B5: Season 3, Episodes 9-12
Mar. 29th, 2009 02:23 am![[personal profile]](https://www.dreamwidth.org/img/silk/identity/user.png)
After this set of episodes, "Dem Bones" ("Foot bone's connected to the leg bone...") is ruined for me. *shudders*
Point of No Return
- I buy the ongoing rebellions much more than I did the Nightwatch stuff. No way are people, or the Senate, for that matter, standing for this crap.
- So Ta'Lon has pretty much replaced Na'Toth at this point, hasn't he? Good on the one hand, because the new actress was not nearly as good, but bad in that we never see any female Narn now (and relatively few female Centauri at that).
- "The humans are the key"? Really, G'Kar? I kind of figured we were just upstarts.

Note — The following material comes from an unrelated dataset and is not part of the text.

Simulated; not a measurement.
{"formula": "C15H13AgN8O3", "space_group": "P-1", "property": "electric field gradients and quadrupole couplings", "method": {"name": "r²SCAN+rVV10", "program": "dft", "known_error": "In our tests on 74 crystals, 83 quadrupole couplings of various elements lay typically 10% from the measured ones, and within 25% four times in five, though small ones can be far off."}, "notes": ["The gradients are for atoms at rest. Vzz is the tensor's principal value of largest size. A coupling is the size of eQVzz/h, for the isotope's tabulated quadrupole moment Q (Stone, IAEA, INDC(NDS)-0833, 2021). A site's number counts its element's sites in the structure's order.", "Our tests had no ²H, and no ¹⁴N in a molecule. Where water or a CH₃, NH₃ or NH₄ group turns, a measured coupling is an average, and can be far smaller.", "The remaining notes are on the crystal's structure and ground state.", "r²SCAN+rVV10 puts Cu's and Ag's filled d levels too high, so such a compound's gap is typically 0.6 to 1.1 eV too narrow, and can close."], "caution": "Some of these results are doubtful; see the notes after them.", "structure": {"cell": {"a": 8.977, "b": 9.051, "c": 11.795, "alpha": 90.5, "beta": 107.34, "gamma": 114.48}, "sites": [["Ag", "2i", 0.1291, 0.4117, 0.1634], ["C", "2i", 0.1221, 0.6365, 0.6725], ["C", "2i", 0.1653, 0.7915, 0.1061], ["C", "2i", 0.1624, 0.2631, 0.6283], ["C", "2i", 0.1686, 0.8036, 0.6683], ["C", "2i", 0.1909, 0.5529, 0.6187], ["C", "2i", 0.2293, 0.1821, 0.9015], ["C", "2i", 0.284, 0.8803, 0.6083], ["C", "2i", 0.2975, 0.8779, 0.2193], ["C", "2i", 0.3052, 0.1875, 0.023], ["C", "2i", 0.3103, 0.6302, 0.5598], ["C", "2i", 0.3433, 0.2645, 0.8403], ["C", "2i", 0.3538, 0.7951, 0.5557], ["C", "2i", 0.401, 0.6493, 0.9801], ["C", "2i", 0.4766, 0.6526, 0.1028], ["C", "2i", 0.4864, 0.2698, 0.0811], ["O", "2i", 0.127, 0.1424, 0.2283], ["O", "2i", 0.2038, 0.0745, 0.4054], ["O", "2i", 0.2588, 0.3289, 0.3865], ["N", "2i", 0.0159, 0.5273, 0.7266], ["N", "2i", 0.0156, 0.3855, 0.7098], ["N", "2i", 0.0606, 0.7244, 0.0146], ["N", "2i", 0.1177, 0.3966, 0.6434], ["N", "2i", 0.1981, 0.1828, 0.3409], ["N", "2i", 0.3205, 0.2894, 0.7235], ["N", "2i", 0.4045, 0.582, 0.1878], ["N", "2i", 0.4741, 0.3842, 0.7094], ["H", "2i", 0.0552, 0.149, 0.6313], ["H", "2i", 0.0906, 0.1172, 0.857], ["H", "2i", 0.1182, 0.8686, 0.7124], ["H", "2i", 0.1869, 0.2611, 0.5433], ["H", "2i", 0.2232, 0.1289, 0.076], ["H", "2i", 0.2527, 0.9462, 0.2669], ["H", "2i", 0.2616, 0.5856, 0.9367], ["H", "2i", 0.3238, 0.7895, 0.2742], ["H", "2i", 0.322, 1.009, 0.6002], ["H", "2i", 0.3664, 0.5663, 0.521], ["H", "2i", 0.4156, 0.9619, 0.2033], ["H", "2i", 0.4473, 0.8614, 0.5121], ["H", "2i", 0.4629, 0.7301, 0.8231]], "relaxed_in": "r²SCAN+rVV10", "starting_structure": "a measured one from the Crystallography Open Database"}, "values": {"sites": {"Ag": {"Vzz_1e21_V_per_m2": 11.0, "asymmetry": 0.39}, "C1": {"Vzz_1e21_V_per_m2": -2.15, "asymmetry": 0.33}, "C2": {"Vzz_1e21_V_per_m2": -4.0, "asymmetry": 0.04}, "C3": {"Vzz_1e21_V_per_m2": -4.39, "asymmetry": 0.8}, "C4": {"Vzz_1e21_V_per_m2": 2.63, "asymmetry": 0.31}, "C5": {"Vzz_1e21_V_per_m2": -2.73, "asymmetry": 0.08}, "C6": {"Vzz_1e21_V_per_m2": 2.52, "asymmetry": 0.53}, "C7": {"Vzz_1e21_V_per_m2": 2.94, "asymmetry": 0.1}, "C8": {"Vzz_1e21_V_per_m2": 2.22, "asymmetry": 0.26}, "C9": {"Vzz_1e21_V_per_m2": 3.3, "asymmetry": 0.15}, "C10": {"Vzz_1e21_V_per_m2": 2.71, "asymmetry": 0.57}, "C11": {"Vzz_1e21_V_per_m2": -2.8, "asymmetry": 0.11}, "C12": {"Vzz_1e21_V_per_m2": 3.0, "asymmetry": 0.07}, "C13": {"Vzz_1e21_V_per_m2": 2.72, "asymmetry": 0.31}, "C14": {"Vzz_1e21_V_per_m2": -2.17, "asymmetry": 0.26}, "C15": {"Vzz_1e21_V_per_m2": 2.78, "asymmetry": 0.05}, "O1": {"Vzz_1e21_V_per_m2": 21.6, "asymmetry": 0.75, "isotope": "17O", "quadrupole_coupling_size_MHz": 13.3, "highest_NQR_line_MHz": 3.68}, "O2": {"Vzz_1e21_V_per_m2": 21.6, "asymmetry": 0.87, "isotope": "17O", "quadrupole_coupling_size_MHz": 13.4, "highest_NQR_line_MHz": 3.61}, "O3": {"Vzz_1e21_V_per_m2": 21.0, "asymmetry": 0.91, "isotope": "17O", "quadrupole_coupling_size_MHz": 13.0, "highest_NQR_line_MHz": 3.48}, "N1": {"Vzz_1e21_V_per_m2": -7.23, "asymmetry": 0.49, "Vzz_axis": "at 66° to its shortest bond (to N)", "isotope": "14N", "quadrupole_coupling_size_MHz": 3.57, "highest_NQR_line_MHz": 3.11}, "N2": {"Vzz_1e21_V_per_m2": -9.27, "asymmetry": 0.6, "Vzz_axis": "at 47° to its shortest bond (to N)", "isotope": "14N", "quadrupole_coupling_size_MHz": 4.58, "highest_NQR_line_MHz": 4.12}, "N3": {"Vzz_1e21_V_per_m2": -5.87, "asymmetry": 0.04, "Vzz_axis": "towards a neighbouring C", "isotope": "14N", "quadrupole_coupling_size_MHz": 2.9, "highest_NQR_line_MHz": 2.21}, "N4": {"Vzz_1e21_V_per_m2": -7.08, "asymmetry": 0.4, "Vzz_axis": "at 87° to its shortest bond (to N)", "isotope": "14N", "quadrupole_coupling_size_MHz": 3.5, "highest_NQR_line_MHz": 2.98}, "N5": {"Vzz_1e21_V_per_m2": 0.25, "asymmetry": 0.74, "Vzz_axis": "towards a neighbouring O", "isotope": "14N", "quadrupole_coupling_size_MHz": 0.123, "highest_NQR_line_MHz": 0.116}, "N6": {"Vzz_1e21_V_per_m2": -7.09, "asymmetry": 0.38, "Vzz_axis": "at 86° to its shortest bond (to N)", "isotope": "14N", "quadrupole_coupling_size_MHz": 3.5, "highest_NQR_line_MHz": 2.96}, "N7": {"Vzz_1e21_V_per_m2": -6.92, "asymmetry": 0.52, "Vzz_axis": "at 66° to its shortest bond (to N)", "isotope": "14N", "quadrupole_coupling_size_MHz": 3.42, "highest_NQR_line_MHz": 3.01}, "N8": {"Vzz_1e21_V_per_m2": -9.34, "asymmetry": 0.59, "Vzz_axis": "at 47° to its shortest bond (to N)", "isotope": "14N", "quadrupole_coupling_size_MHz": 4.61, "highest_NQR_line_MHz": 4.14}, "H1": {"Vzz_1e21_V_per_m2": 2.49, "asymmetry": 0.08, "isotope": "2H", "quadrupole_coupling_size_MHz": 0.172, "highest_NQR_line_MHz": 0.133}, "H2": {"Vzz_1e21_V_per_m2": 2.81, "asymmetry": 0.08, "isotope": "2H", "quadrupole_coupling_size_MHz": 0.194, "highest_NQR_line_MHz": 0.15}, "H3": {"Vzz_1e21_V_per_m2": 2.83, "asymmetry": 0.05, "isotope": "2H", "quadrupole_coupling_size_MHz": 0.196, "highest_NQR_line_MHz": 0.15}, "H4": {"Vzz_1e21_V_per_m2": 2.48, "asymmetry": 0.07, "isotope": "2H", "quadrupole_coupling_size_MHz": 0.171, "highest_NQR_line_MHz": 0.132}, "H5": {"Vzz_1e21_V_per_m2": 2.81, "asymmetry": 0.06, "isotope": "2H", "quadrupole_coupling_size_MHz": 0.194, "highest_NQR_line_MHz": 0.149}, "H6": {"Vzz_1e21_V_per_m2": 2.6, "asymmetry": 0.05, "isotope": "2H", "quadrupole_coupling_size_MHz": 0.18, "highest_NQR_line_MHz": 0.137}, "H7": {"Vzz_1e21_V_per_m2": 2.85, "asymmetry": 0.06, "isotope": "2H", "quadrupole_coupling_size_MHz": 0.197, "highest_NQR_line_MHz": 0.151}, "H8": {"Vzz_1e21_V_per_m2": 2.76, "asymmetry": 0.05, "isotope": "2H", "quadrupole_coupling_size_MHz": 0.191, "highest_NQR_line_MHz": 0.146}, "H9": {"Vzz_1e21_V_per_m2": 2.85, "asymmetry": 0.08, "isotope": "2H", "quadrupole_coupling_size_MHz": 0.197, "highest_NQR_line_MHz": 0.152}, "H10": {"Vzz_1e21_V_per_m2": 2.79, "asymmetry": 0.07, "isotope": "2H", "quadrupole_coupling_size_MHz": 0.193, "highest_NQR_line_MHz": 0.148}, "H11": {"Vzz_1e21_V_per_m2": 2.76, "asymmetry": 0.04, "isotope": "2H", "quadrupole_coupling_size_MHz": 0.191, "highest_NQR_line_MHz": 0.145}, "H12": {"Vzz_1e21_V_per_m2": 2.89, "asymmetry": 0.07, "isotope": "2H", "quadrupole_coupling_size_MHz": 0.2, "highest_NQR_line_MHz": 0.153}, "H13": {"Vzz_1e21_V_per_m2": 2.87, "asymmetry": 0.07, "isotope": "2H", "quadrupole_coupling_size_MHz": 0.198, "highest_NQR_line_MHz": 0.152}}}, "ground_state": {"method": "r²SCAN+rVV10", "program": "dft", "energy_above_hull_meV_per_atom": 380, "magnetic_order": "none"}, "notes_on_the_results": {"notes": ["By Löwdin's projections, N1's p orbital along the axis of Vzz holds 1.52 electrons, and the two across it 1.13 each on average; N2's p orbital along the axis of Vzz holds 1.47 electrons, and the two across it 1.05 each on average; N8's p orbital along the axis of Vzz holds 1.46 electrons, and the two across it 1.04 each on average. These counts move charge from anions to cations, so they compare only between sites with like neighbours, and to about 0.03 electron. In our tests such counts followed large changes of a gradient, but not always those of about 10%.", "Where the asymmetry is near 1, Vzz's sign and axis say little."]}, "run_times": {"this_property": ["r²SCAN+rVV10 single point with electric field gradients (80 atoms, 60 k-points): 51 s on 16 vCPUs (AMD EPYC).", "r²SCAN+rVV10 single point (80 atoms, 60 k-points): 97 s on 16 vCPUs (AMD EPYC).", "Together these used 39 vCPU-minutes."]}}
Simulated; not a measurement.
{"formula": "SrCaHfTiO6", "space_group": "F-43m", "property": "Bader charges", "method": {"name": "r²SCAN, with Bader's analysis of the density", "program": "our DFT code", "known_error": "In our tests on over 100 crystals, our DFT code's and VASP's mean charges of an element differed by 0.01 e in the median, and by about 0.3 e at most, in perchlorates, where our DFT code's match a calculation with all the electrons."}, "notes": ["A Bader charge is not an oxidation state: in a salt it's usually smaller, and in an alloy it also counts how the atoms share the space.", "Our own script averages the atoms' charges, and gives any maximum of the density on a bond between two like atoms of a non-metal or metalloid to those atoms.", "The values leave out spin–orbit coupling.", "The remaining notes are on the crystal's structure and ground state.", "In a wide-gap oxide of Ti, V, Nb, Ta, Mo or W, the gap in r²SCAN is typically 0 to 15% below the measured edge of absorption, by our tests."], "values": {"mean_charges_e": {"Sr": 1.64, "Ca": 1.66, "Hf": 2.66, "Ti": 2.38, "O": -1.39}, "mean_basin_volumes_Å3": {"Sr": 16.2, "Ca": 13.1, "Hf": 9.4, "Ti": 6.5, "O": 13.6}}, "structure": {"cell": {"a": 7.976}, "sites": [["Sr", "4a", 0, 0, 0], ["Ca", "4b", 0.5, 0.5, 0.5], ["Hf", "4c", 0.25, 0.25, 0.25], ["Ti", "4d", 0.75, 0.75, 0.75], ["O", "24g", 0.5066, 0.25, 0.25]], "relaxed_in": "r²SCAN", "starting_structure": "a calculated one from the Alexandria database"}, "ground_state": {"method": "r²SCAN", "program": "our DFT code", "energy_above_hull_meV_per_atom": 79, "magnetic_order": "none"}, "run_times": {"this_property": ["Our DFT code, r²SCAN single point with Bader charges (10 atoms, 7×7×7 k-mesh): 11 s on 4 vCPUs (AMD EPYC)."]}}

- Poor Sheridan. He totally looked like Big Brother while he was reading the executive order over the shot of the riot.
- I have obviously been reading too many Victorian novels lately, because when Zack coughed momentarily while walking down the hallway, all I could think was, "Consumption! He's gonna die!"
- Bwahahaha! Narn security! Awesome!
- Majel Barrett Roddenberry's prophecy is going to come true in the worst way possible, isn't it? Oh, Vir. You don't want to be emperor, do you? The rest was entirely cryptic, of course. Although I have a spoilery idea about the eye...

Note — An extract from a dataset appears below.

Any that it didn't find in the gap (2) count as at its edge. That passed our mark. The tests of the method as it's run here weren't blind: the calculation, and our rules for which values count, were refined after results on those cases had been seen, though nothing was fitted to them. Formation energies were checked only for 8 interstitial 3d metals in Si, and were 0.43 eV (16%) from measured ones on average, and mostly too low.", "formation_energies": "They are VASP's, all lowered by 0.12 eV, which is our DFT code's difference from it on single points at a charge of +2, each with its own elements. That is because VASP's PAW files here are lighter."}, "values": {"host_band_gap_in_HSE06_eV": 1.48, "stable_charges": [3, 2, 1, 0], "transition_levels": [{"charges": "+3/+2", "above_valence_band_eV": 0.19, "below_conduction_band_eV": 1.29}, {"charges": "+2/+1", "above_valence_band_eV": 1.18, "below_conduction_band_eV": 0.3}, {"charges": "+1/0", "above_valence_band_eV": 1.46, "below_conduction_band_eV": 0.02}], "formation_energy_with_fermi_level_at_valence_band_top_eV": {"+4": 0.99, "+3": 0.61, "+2": 0.8, "+1": 1.98, "0": 3.44}, "formation_energy_with_fermi_level_in_mid_gap_eV": 2.28, "growth_for_these_energies": {"favours_the_defect": "most", "chemical_potentials_from_elements_at_0_K_eV": {"Ti": -1.96}, "in_equilibrium_with": ["elemental Mo", "solid Ti₂S₃ (structure by analogy)"]}, "unpaired_electrons": {"+3": 1, "+2": 2, "+1": 3, "0": null}, "capture_of_a_carrier": {"charge_before": 1, "captures": "hole", "zero_phonon_line_eV": 1.18, "relaxation_energy_eV": 0.08, "mean_phonon_energy_meV": null, "huang_rhys_factor": null, "classical_barrier_to_nonradiative_capture_eV": null, "emission_peak_if_radiative_eV": 1.1, "emission_width_at_300_K_eV": 0.15}}, "bader_charges": {"method": "Bader's partition of r²SCAN+rVV10's density in our DFT code, on VASP's structures and spins, in units of e. They are usually much smaller than formal charges.", "by_the_cell's_charge": {"+3": {"guest": 1.73, "nearest_neighbours": [{"element": "S", "count": 6, "mean_charge": -0.81, "in_the_perfect_crystal": -0.66}]}, "+2": {"guest": 1.53, "nearest_neighbours": [{"element": "S", "count": 6, "mean_charge": -0.81, "in_the_perfect_crystal": -0.66}]}, "+1": {"guest": 1.41, "nearest_neighbours": [{"element": "S", "count": 6, "mean_charge": -0.82, "in_the_perfect_crystal": -0.66}]}, "0": {"guest": 1.44, "nearest_neighbours": [{"element": "S", "count": 6, "mean_charge": -0.84, "in_the_perfect_crystal": -0.66}]}}}, "second_code": {"method": "Our DFT code repeated the stable states in r²SCAN+rVV10 as single points on VASP's structures and spins, with its own PAW files and its own energies of the elements. It then searched each for a lower electronic state, with the spin free and the atoms held. The structures, the band edges, any change in a larger supercell and any hydrogen-like estimate are taken from the first calculation, so those aren't checked.", "levels_above_valence_band": {"(+3/+2)": {"VASP_eV": 0.19, "dft_eV": 0.22, "difference_as_percent_of_the_gap": 2.0}, "(+2/+1)": {"VASP_eV": 1.18, "dft_eV": 1.19, "difference_as_percent_of_the_gap": 0.5}, "(+1/0)": {"VASP_eV": 1.46, "dft_eV": 1.46, "difference_as_percent_of_the_gap": 0.5}}, "formation_energy_from_the_elements_in_mid_gap": {"VASP_eV": 0.43, "dft_eV": 0.32, "difference_as_percent": -27.0}, "search_by_charge": {"+3": "It found no state more than 0.05 eV lower.", "+2": "It found no state more than 0.05 eV lower.", "+1": "It found no state more than 0.05 eV lower.", "0": "It found no state more than 0.05 eV lower."}}}, "HSE06": {"method": {"name": "HSE06 supercell at one k-point, with the atoms relaxed from where r²SCAN+rVV10 left them after a search in PBEsol, and also from where the other hybrid did, and corrected for its size", "program": "Our DFT code, after the semilocal runs in VASP 6.6.1, with our own scripts for the search, the relaxations and the size correction", "known_error": "As it's run here, against 9 measured levels of interstitials (all in Si or Ge), this method was 0.13 eV off on average, or 12% of the gap (28% at worst), where guessing mid-gap is 26% off. Any that it didn't find in the gap (2) count as at its edge. That missed our pass mark, since it lacked over a fifth of the levels.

- Yaaaay, they're letting G'Kar in on the sekrit meetings! He must feel so vindicated. (Anyone know what he said at the end of his conversation with Sheridan about that? Sounded like "to ill," but I couldn't make it out.)

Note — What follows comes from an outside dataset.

0.1667, 0.2402], ["C", 0.3333, 0.5, 0.2402], ["C", 0.5, 0.8333, 0.2402], ["C", 0.5, 0.3333, 0.2402], ["C", 0.6667, 0.6667, 0.2402], ["C", 0.8333, 0.0, 0.2402], ["C", 0.6667, 0.1667, 0.2402], ["C", 0.8333, 0.5, 0.2402], ["C", 0.0, 0.8333, 0.2402], ["C", 0.0, 0.3333, 0.2402], ["H", 0.1667, 0.6667, 0.2642], ["H", 0.3333, 0.0, 0.2642], ["H", 0.1667, 0.1667, 0.2642], ["H", 0.3333, 0.5, 0.2642], ["H", 0.5, 0.8333, 0.2642], ["H", 0.5, 0.3333, 0.2642], ["H", 0.6667, 0.6667, 0.2642], ["H", 0.8333, 0.0, 0.2642], ["H", 0.6667, 0.1667, 0.2642], ["H", 0.8333, 0.5, 0.2642], ["H", 0.0, 0.8333, 0.2642], ["H", 0.0, 0.3333, 0.2642], ["O", 0.1707, 0.8304, 0.6527], ["Lu", 0.4865, 0.396, 0.6905], ["O", 0.0302, 0.1553, 0.8328], ["O", 0.4886, 0.8444, 0.8943], ["O", 0.2962, 0.3803, 0.7992], ["O", 0.6751, 0.363, 0.8634], ["O", 0.1199, 0.1573, 0.7016], ["O", 0.0088, 0.5126, 0.6521], ["O", 0.6225, 0.6146, 0.7052], ["O", 0.4892, 0.9667, 0.9612], ["O", 0.2323, 0.6352, 0.7039], ["O", 0.6837, 0.5073, 0.9199], ["O", 0.1243, 0.4568, 0.7683], ["Ga", 0.6855, 0.6734, 0.9411], ["O", 0.3071, 0.9556, 0.9126], ["Lu", 0.2316, 0.5399, 0.8113], ["O", 0.0604, 0.8736, 0.8235], ["O", 0.6553, 0.8378, 0.6535], ["Ga", 0.0993, 0.7347, 0.8082], ["O", 0.96, 0.8656, 0.7167], ["O", 0.1864, 0.3449, 0.9647], ["Lu", 0.6398, 0.9377, 0.9298], ["O", 0.9096, 0.4337, 0.9118], ["O", 0.6471, 0.3296, 0.6541], ["Lu", 0.8014, 0.7914, 0.6825], ["Lu", 0.7194, 0.4998, 0.7547], ["Ga", 0.1758, 0.6729, 0.669], ["Lu", 0.1578, 0.4872, 0.9375], ["O", 0.8293, 0.6572, 0.6522], ["O", 0.206, 0.6748, 0.9116], ["O", 0.7925, 0.9927, 0.7076], ["Ga", 0.6701, 0.1234, 0.8606], ["Ga", 0.3556, 0.8901, 0.8792], ["O", 0.9185, 0.6824, 0.8754], ["Ga", 0.0118, 0.7398, 0.7328], ["O", 0.8814, 0.5638, 0.7165], ["O", 0.416, 0.6387, 0.754], ["Lu", 0.4505, 0.6635, 0.6877], ["O", 0.9877, 0.3354, 0.7096], ["Ga", 0.9514, 0.3533, 0.751], ["O", 0.3518, 0.1824, 0.9639], ["Lu", 0.4501, 0.9725, 0.8047], ["O", 0.8196, 0.1561, 0.9589], ["Ga", 0.8354, 0.4962, 0.943], ["O", 0.665, 0.8115, 0.965], ["O", 0.6821, 0.438, 0.8021], ["Lu", 0.1841, 0.1289, 0.8044], ["Ga", 0.391, 0.159, 0.7518], ["O", 0.9949, 0.9731, 0.6532], ["Lu", 0.295, 0.404, 0.7511], ["O", 0.6636, 0.1695, 0.6967], ["Ga", 0.3014, 0.8218, 0.9411], ["O", 0.3255, 0.6722, 0.9636], ["O", 0.7668, 0.3242, 0.7503], ["Lu", 0.1724, 0.0041, 0.6858], ["O", 0.2391, 0.7763, 0.8489], ["O", 0.8825, 0.1633, 0.7644], ["O", 0.1747, 0.4669, 0.8565], ["O", 0.3447, 0.2693, 0.847], ["Ga", 0.503, 0.3407, 0.9423], ["O", 0.9927, 0.4994, 0.9651], ["O", 0.4933, 0.3674, 0.746], ["O", 0.993, 0.5467, 0.8249], ["Lu", 0.073, 0.5842, 0.8734], ["Ga", 0.9713, 0.8712, 0.8614], ["O", 0.825, 0.1699, 0.6526], ["Ga", 0.6806, 0.0106, 0.6766], ["O", 0.3443, 0.1601, 0.6521], ["O", 0.5181, 0.5063, 0.9626], ["O", 0.1956, 0.86, 0.7208], ["O", 0.3307, 0.6738, 0.649], ["Ga", 0.1278, 0.3194, 0.6883], ["O", 0.1673, 0.8445, 0.9635], ["Lu", 0.5967, 0.7681, 0.862], ["O", 0.7382, 0.1166, 0.8979], ["Ga", 0.4654, 0.2416, 0.8713], ["O", 0.3966, 0.2594, 0.9081], ["O", 0.9477, 0.974, 0.7831], ["O", 0.38, 0.1244, 0.7972], ["O", 0.2095, 0.1596, 0.7566], ["Lu", 0.844, 0.387, 0.6859], ["Ga", 0.873, 0.7955, 0.7989], ["Lu", 0.6726, 0.0752, 0.7391], ["O", 0.4744, 0.078, 0.8597], ["O", 0.6668, 0.3411, 0.9628], ["Ga", 0.7259, 0.5476, 0.8795], ["O", 0.2671, 0.7656, 0.7896], ["Ga", 0.5574, 0.7346, 0.7814], ["O", 0.7917, 0.2335, 0.8295], ["Lu", 0.8303, 0.0604, 0.8093], ["O", 0.4879, 0.511, 0.6516], ["O", 0.0793, 0.0218, 0.8864], ["Lu", 0.5036, 0.4597, 0.8193], ["Lu", 0.1799, 0.0435, 0.9303], ["O", 0.4615, 0.0273, 0.7552], ["O", 0.9614, 0.7017, 0.7748], ["O", 0.6163, 0.9273, 0.7797], ["Lu", 0.1537, 0.261, 0.8692], ["O", 0.5167, 0.8768, 0.7071], ["O", 0.8094, 0.8423, 0.8382], ["Lu", 0.3393, 0.7939, 0.7385], ["O", 0.4695, 0.6582, 0.8194], ["O", 0.1633, 0.3496, 0.6498], ["Ga", 0.884, 0.2496, 0.9209], ["O", 0.0643, 0.2923, 0.9099], ["Lu", 0.9748, 0.0537, 0.7371], ["Ga", 0.7961, 0.4034, 0.8252], ["O", 0.6974, 0.7822, 0.9082], ["O", 0.3978, 0.1574, 0.7057], ["O", 0.579, 0.5576, 0.8621], ["O", 0.6222, 0.9599, 0.838], ["O", 0.0148, 0.0022, 0.9622], ["O", 0.6894, 0.6711, 0.7824], ["Ga", 0.5038, 0.1428, 0.6736], ["O", 0.8334, 0.6576, 0.9635], ["O", 0.3195, 0.436, 0.7031], ["O", 0.5071, 0.9987, 0.6513]]}, "definitions": "The barrier for holes is the channel's valence edge less the insulator's, and that for electrons is the insulator's conduction edge less the channel's. By our own rule, the glass's valence edge passes over one filled level for every 20 anions, which in oxides usually puts it 0.2 to 0.7 eV under the highest, and with nitrogen can put it further. Its conduction edge passes over up to as many empty levels that are spread over fewer than ten atoms.", "run_times": ["r²SCAN and HSE06 on the channel's crystal (8 atoms): 8 s on 16 vCPUs (Intel Xeon).", "melt, quench and vibrations of the glass with PET-MAD, 6 runs (110 atoms): 928 to 1,923 s each on 4 vCPUs (Intel Xeon).", "r²SCAN relaxation of the glass in the DFT code, 6 runs (110 atoms): 192 to 613 s each on 16 vCPUs (AMD EPYC, Intel Xeon).", "levels of the glass in the DFT code, once with HSE06 and twice with dielectric-dependent PBE0, 6 runs (110 atoms): 527 to 960 s each on 16 vCPUs (AMD EPYC, Intel Xeon).", "melt and quench of the insulator on the channel with PET-MAD, 10 runs (285 atoms): 599 to 1,773 s each on 16 vCPUs (AMD EPYC, Intel Xeon).", "r²SCAN relaxation of the stack in the DFT code, 10 runs (381 atoms): 177 to 664 s each on 16 vCPUs (AMD EPYC, Intel Xeon)."]}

- That scene between Vir and Londo at the end was hilarious. So suspicious!
- Oh, dear. Now The B5-ers have a war on two fronts--Shadows and Earth. This won't be good. That's one of the more depressing endings to an episode I've seen in a while...
Severed Dreams
- I've been waiting for this episode, because I was spoiled--at my request--for the separation with Earth. WHICH WAS AWESOME ON A LOT OF LEVELS. I was totally thinking Draal was going to have to shoot some missiles, and then the Minbari warships arrived, and with Delenn captaining the White Star and being really incredibly awesome OMG. "If you value your lives, be somewhere else." Heh heh.
- More and more the Minbari, or at least the Gray Council, are turning into the elves. "The problems ofthe younger races others are not our concern." And does the Council just stand around all the time in those spotlights, or do they do other stuff?
- Did Delenn call her predecessor "Dukat"? Now there's an image.
- Huh. I guess Martian cities would present incredibly easy targets...
- YAY, THE COLONIES BROKE AWAY!
- Meep, troops marching on ISN.
- When they showed all the ships in hyperspace, I have to admit that my eyes popped out and I muttered something about that being rather a lot to fight against.
- Hmmm. Majel in the last episode said that people call greatness pride when the great person is middle aged; notice what the Council called Delenn. Interesting.
- I was wondering at the time what happened to the EarthForce members who didn't want to break off, but I see it's mostly answered in the next episodes--they get passage off the station. Good for them.
- Now that B5 has declared independence, I'm curious how their government is going to work. Sheridan was military governer, and obviously he's still in command, but are the civilians going to agitate for representation or anything, or just assume things are still like they were in regards to government on the station? Not that they've had time to think about that yet, of course--and possibly there aren't enough human civilians living on the station to justify any action--but in the future?
- Some kind of deranged synthesizer showed up in the music during the battle. The score is always either boring or very questionable. Sigh.
- Haha, someone took a fire extinguisher to the burning console! I don't think we ever saw that on Star Trek, did we? Good thinking, young officer!
- Ivanova, perhaps you should look where you're flying? Just a suggestion. Although the Churchill ramming the other ship was kind of hard to look away from.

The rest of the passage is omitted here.